§ **What is required**:
According to the spotlight on Kukkutasana, what do the hands and forearms represent in this posture?

§ **Text section**:
Brief spotlight on Kukkutasana (cockerel pose)

The first in our series of ‘brief spotlights’ on different animal asanas…
Non-human animal:
  • The chicken is the closest living relative of the T-rex! Chickens are descendents from the jungle fowl of SE Asia.
  • Cockerels are renown for their dawn “cock-a-doodle-doooooo” calls.
  • There are now more chickens in the world than humans (vastly hidden away in huge sheds), due to our exploitation of chickens for meat and eggs. Sadly, cockerels have long been used in cockfighting around the world.
  • A cockerel is a young male chicken, so this posture may inspire us to connect with more masculine energies within and around ourselves.
  • Cockerels are associated with the sun and the dawn of wisdom. They are associated with an assertive quality.
  • This posture features in the Hatha Yoga Pradipika (a 15th century text on hatha yoga). The hands and forearms represent the feet and legs of the cockerel. Let us begin or continue the process of de-othering and connect with chickens!
  • Within the human animal body, this posture activates the shoulders, wrists and arms. The core also strongly contracts to help lift the legs. The chest puffs forward. NB: images do not portray the posture to its fullest expression.
  • If it is a struggle to squeeze the arms through the legs, you can place the hands next to the thighs instead. If padmasana (full lotus) is not available, you can simply cross the legs or try with just one leg bent in if required. You can even sit on a chair and push down onto the chair with your hands, still imbibing the other qualities behind the physicality of the posture. Even if no lift is observed, you are still benefiting from the pushing and heading in the same direction. Direction over position! Visualizing the posture is also always an option.

§ **Supplied material**:
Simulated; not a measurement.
{"series": "Competing phases: a (111) superlattice of rock-salt MgO and BeO, stress-free", "what_changes": "the number of planes of each", "about": "These values are gathered from the members' own records, and the series may have further members that aren't given here. A pair of members is compared in the methods that have both. The methods disagree on it if two put it in opposite orders, each by more than any stated margin, and it's otherwise too close to tell if one is within that margin. Signs are counted likewise. A percentage is null where the mean size is within the margin. Agreement between methods doesn't show that they're right.", "quantities": [{"quantity": "its energy over the compounds into which it could split, in meV per formula unit", "methods_and_checks": ["DFT in VASP at 0 K, in small ordered cells, from structures that the learned potential PET-MAD proposed. Each functional has its own relaxations, but for HSE06, which is on the r²SCAN+rVV10 structures. For such cells it has no check against measurements."], "members": [{"member": "5 and 1", "r²SCAN+rVV10": 148.1, "PBEsol": 143.1, "LDA": 148.2, "HSE06": 147.5}, {"member": "3 and 1", "note": "From some starts the learned potential relaxed the rock-salt cell into another structure, which it put 46 meV per formula unit lower, so that cell is probably only metastable.", "r²SCAN+rVV10": 264.8, "PBEsol": 253.3, "LDA": 268.4, "HSE06": 257.2}, {"member": "2 and 1", "note": "From some starts the learned potential relaxed the rock-salt cell into another structure, which it put 68 meV per formula unit lower, so that cell is probably only metastable. The rock-salt cell is far from the ideal phase, since no element of its cations has a mean coordination of over 5.2.", "r²SCAN+rVV10": 347.6, "PBEsol": 343.7, "LDA": 367.9, "HSE06": 339.1}, {"member": "4 and 2", "note": "The rock-salt cell is partly rebuilt, since its framework has 2 bonds that the ideal phase lacks.", "r²SCAN+rVV10": 241.1, "PBEsol": 231.5, "LDA": 242.4, "HSE06": 238.9}, {"member": "1 and 1", "note": "It has no value, as its own record explains."}], "agreement": {"margin": 1.5, "all methods": {"on_each_member's_sign": {"agree": 4, "disagree": 0}, "on_each_pair's_order": {"agree": 6, "disagree": 0}}, "PBEsol against r²SCAN+rVV10": {"on_each_member's_sign": {"agree": 4, "disagree": 0}, "on_each_pair's_order": {"agree": 6, "disagree": 0}, "mean_difference": -7.5, "mean_absolute_difference_as_percent_of_the_mean_size": 3.0, "mean_absolute_difference_in_changes_between_members_as_percent_of_their_mean_size": 4.4}, "LDA against r²SCAN+rVV10": {"on_each_member's_sign": {"agree": 4, "disagree": 0}, "on_each_pair's_order": {"agree": 6, "disagree": 0}, "mean_difference": 6.32, "mean_absolute_difference_as_percent_of_the_mean_size": 2.5, "mean_absolute_difference_in_changes_between_members_as_percent_of_their_mean_size": 10.1}, "HSE06 against r²SCAN+rVV10": {"on_each_member's_sign": {"agree": 4, "disagree": 0}, "on_each_pair's_order": {"agree": 6, "disagree": 0}, "mean_difference": -4.73, "mean_absolute_difference_as_percent_of_the_mean_size": 1.9, "mean_absolute_difference_in_changes_between_members_as_percent_of_their_mean_size": 4.7}}}]}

§ **Answer area**:
The feet and legs of the cockerel.